This Thursday LaRouchePAC is holding a special edition of our weekly live-audience webcast—The Fireside Chat—featuring former political prisoner with Lyndon LaRouche, and author our exoneration petition, Dennis Small (EIR, Ibero-American Desk).
We’re inviting supporters of LaRouche’s exoneration to join this live dialogue, as we discuss how to expand this campaign.
March 21, 2019 – 9pm Eastern, 6pm Pacific
Moderator – Dennis Speed (LaRouchePAC Manhattan Project) Guests – Dennis Small (EIR, Ibero-American Desk)
To ask a question, dial *6 during the call to enter the queue
We also broadcast a live stream over YouTube at LaRouchePAC.com.
In a 2000 pamphlet entitled, “He’s a Bad Guy But I Can’t Say Why,” Lyndon LaRouche spoke of the reasons for the legal atrocity conducted against him: “The oligarchs’ rule is to weed out potentially troublesome persons of republican impulse at all levels. . . So, in 1973, Wall Street’s Justice Department lackeys said, ‘Kill him!’ When I began to play a marginal role internationally and then run for President, the oligarchy reacted, by judging me to be potentially even more dangerous than in 1973. By 1982, my influence internationally had reached the level at which the oligarchs decided to eradicate me and everyone associated with me. They did so because they were frightened, because they fear that someone might do as I was committed to doing, utilize the impending global crisis to bring back the American system and its legacy.” In the same pamphlet, LaRouche noted that the ability of unique leaders, like him, to mobilize youth to change systemic wrongs, made these leaders unique targets for oligarchical rage.
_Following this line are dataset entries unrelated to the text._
First-principles data

[TPSSh] Sb₂SSe₂ in Cc: calculated smallest direct gap = 1.398 eV; vs measured: Sb2SSe2 (alloy, Pnma): band gap 1.25 eV (nanostructure, optical absorption)
[PET-OMat-S (machine-learned potential)] ordered Cd₀.₄Zn₀.₆Te in I-4m2: shear modulus (Hill average) = 18.12 GPa, Young's modulus (Hill average) = 47.10 GPa, elastic constant C11 = 67.19 GPa, elastic constant C12 = 18.03 GPa, elastic constant C13 = 31.84 GPa, elastic constant C33 = 55.20 GPa
[GGA-PBEsol] TiMo₂ in P6₃/mmc: density of states within about 0.4 eV of the Fermi level = 0.776 states/eV per atom, shear modulus (Hill average) = 63.50 GPa, Young's modulus (Hill average) = 172.9 GPa, elastic constant C11 = 319.3 GPa, elastic constant C12 = 159.4 GPa, elastic constant C13 = 154.3 GPa
[r²SCAN] Sn₅S₃SeTe in R3m (remark: doubtful: the gap is so narrow that the bands may be inverted): mean electron effective mass = 0.15 m_e
[HSE] Sr₂AuSn in Amm2: calculated band gap = 0.0 eV
[PBEsol+DMFT] Nb₂MnIn in P4/mmm, biaxial ε_∥ = -1%, (001) plane: largest lasting moment of a d shell in the paramagnet = 0.308 μB, largest instantaneous moment of a d shell = 1.887 μB, mass enhancement of the quasiparticles = 1.255
[RS-DDH] CoAg₃C₆N₆ in P-31m: calculated band gap = 5.8 eV
[r²SCAN] Au₂AgCo₂Zn₂ in C2/m: volume = 15 Å³/atom
[TPSS] BAl₂P₂As in P3m1 (remark: doubtful: it includes the strain energy of another functional's geometry): formation energy = -0.3 eV/atom
[r2SCAN+rVV10] PdSe₂ in P6₃/mmc: volume = 21 Å³/atom; vs measured: PdSe2 (Pbca): volume 21.20 Å³/atom (diffraction)
[DFT-LDA] CsZnP in P-6m2: elastic Debye temperature = 263.5 K
[r²SCAN] Ag₂CO₃ in P2₁/m, -1% strain applied along the [001] axis: volume = 12 Å³/atom; vs measured: unstrained Ag2CO3 (P21/m): volume 12.57 Å³/atom (diffraction)
[GGA-PBEsol] Rh5Ni3 in I-4m2: volume = 12 Å³/atom
[r²SCAN] Mn₃PtPdNi₇ in Fmmm: density of states within about 0.4 eV of the Fermi level = 0.637 states/eV per atom, spin polarisation near the Fermi level = -33.05 %, largest spin moment on one atom = 3.843 μB
[TM] VCd₁₂ in Im-3: density of states within about 0.4 eV of the Fermi level = 0.468 states/eV per atom, spin polarisation near the Fermi level = 12.66 %, largest spin moment on one atom = 2.416 μB
[optPBE-vdW] ordered Hf₀.₅Zr₀.₅V₂ in Cm, in the ZrTaV₄ lattice: density of states within about 0.4 eV of the Fermi level = 1.622 states/eV per atom
[r²SCAN] Ru₃PtAl₄ in R-3m, biaxial ε_∥ = +0.75%, (0001) plane: lattice constant a = 4.259 Å, lattice constant c = 20.64 Å, density = 9.314 g/cm³, mean distance to the nearest neighbour = 2.557 Å, shortest distance from Ru to its first shell of neighbours = 2.517 Å, longest distance from Ru to its first shell of neighbours = 3.033 Å
[HSE] SrZrO₃ in Pnma, +2.4% strain applied along the [100] axis: calculated band gap = 5.3 eV
[HSE06+D3] Ne in Fm-3m (remark: doubtful: two programs disagree under rVV10): volume = 19 Å³/atom
[RPA@r2SCAN] Ir₃Au in R-3m: energy relative to the I4/mmm structure = -166.0 meV/atom
[GGA-PBEsol] Mg₂Cd₂ZnSe₅ in Imm2: shear modulus (Hill average) = 16.85 GPa, Young's modulus (Hill average) = 45.67 GPa, Poisson's ratio (Hill average) = 0.355, longitudinal speed of sound in a polycrystal = 4.014 km/s, transverse speed of sound in a polycrystal = 1.902 km/s
[r²SCAN] RbRh₃O₆ in C2/m, in the RbCo₃O₆ lattice: calculated band gap = 0.0 eV
[GGA-PBEsol] Ba₃Zn₂Sn₄ in C2/m, biaxial ε_∥ = +2%, (001) plane: volume = 32 Å³/atom
[PET-OMat-S (machine-learned potential)] Si₅Se₇ in C2/m (remark: doubtful: it relaxed to a cell whose proportions differ from the given one's by over 8%): bulk modulus = 21 GPa
[GGA-PBEsol] Ga₂AlP₃ in C222: transverse speed of sound in a polycrystal = 3.764 km/s, elastic Debye temperature = 456.8 K
[r2SCAN+D3(BJ)] ZrOTe in P63mc: reflectance at 589 nm = 33.56 %, refractive index at 589 nm = 3.395, extinction coefficient at 589 nm = 1.060, refractive index at 193 nm = 2.078, extinction coefficient at 193 nm = 1.906
[HSE] CoZr₄N₅ in I4/m, antiferromagnetic order between adjacent (110) planes: density of states within about 0.4 eV of the Fermi level = 0.177 states/eV per atom, largest spin moment on one atom = 2.158 μB, energy relative to the ferromagnetic start = 38.92 meV per Co atom
[r²SCAN] CrTi₂NbN₄ in C2/m: density of states within about 0.2 eV of the Fermi level = 0.524 states/eV per atom, spin polarisation near the Fermi level = 25.98 %, largest spin moment on one atom = 2.331 μB
[PET-MAD-S 1.6 (machine-learned potential)] B₇As₃Sb₄ in R3: formation energy = 0.2 eV/atom
[rev-vdW-DF2] CdBi₂S₄ in R-3m: lowest optical phonon at the zone centre (negative if imaginary) = 35.34 cm⁻¹
[GGA-PBEsol] tetragonal SrSnO3 in I4/mcm, +3% biaxial strain in the (001) plane, other dimensions held (remark: doubtful): hole mass (harmonic mean over directions) = 1.811 m_e
[MACE-MPA-0 (machine-learned potential)] CoCu₂AuIn₂ in P-4m2: formation energy = 0.1 eV/atom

As former Attorney General Ramsey Clark said, the LaRouche case constitutes ‘a broader range of deliberate cunning and systemic misconduct over a longer period of time, using the power of the federal government’s resources than any other prosecution by the US government in my time or to my knowledge.’ Nothing like the combined deployment of the media in defamation campaigns and the full scope coordinated legal assault composed of federal and state criminal frameups, civil suits, and ultimately, the government instigated bankruptcy of the publishers of LaRouche’s ideas, had ever happened before. It was meant to demonstrate for all of history what happens to a genius whose mission is to upend a system treating human beings as so many cattle and replace it with a revolutionary new culture recognizing individual human beings as made in the image of the creator—someone who was demonstrating considerable success in this mission. This atrocity is now mirrored in the coup against Donald Trump. Americans rising up to study and act upon LaRouche’s ideas and building a political movement to exonerate him is the bold and necessary step which the present historical situation demands.
As with Joan of Arc or Sir Thomas More, LaRouche’s ideas, corresponding to the long arc of justice, will prevail if we choose to make it so.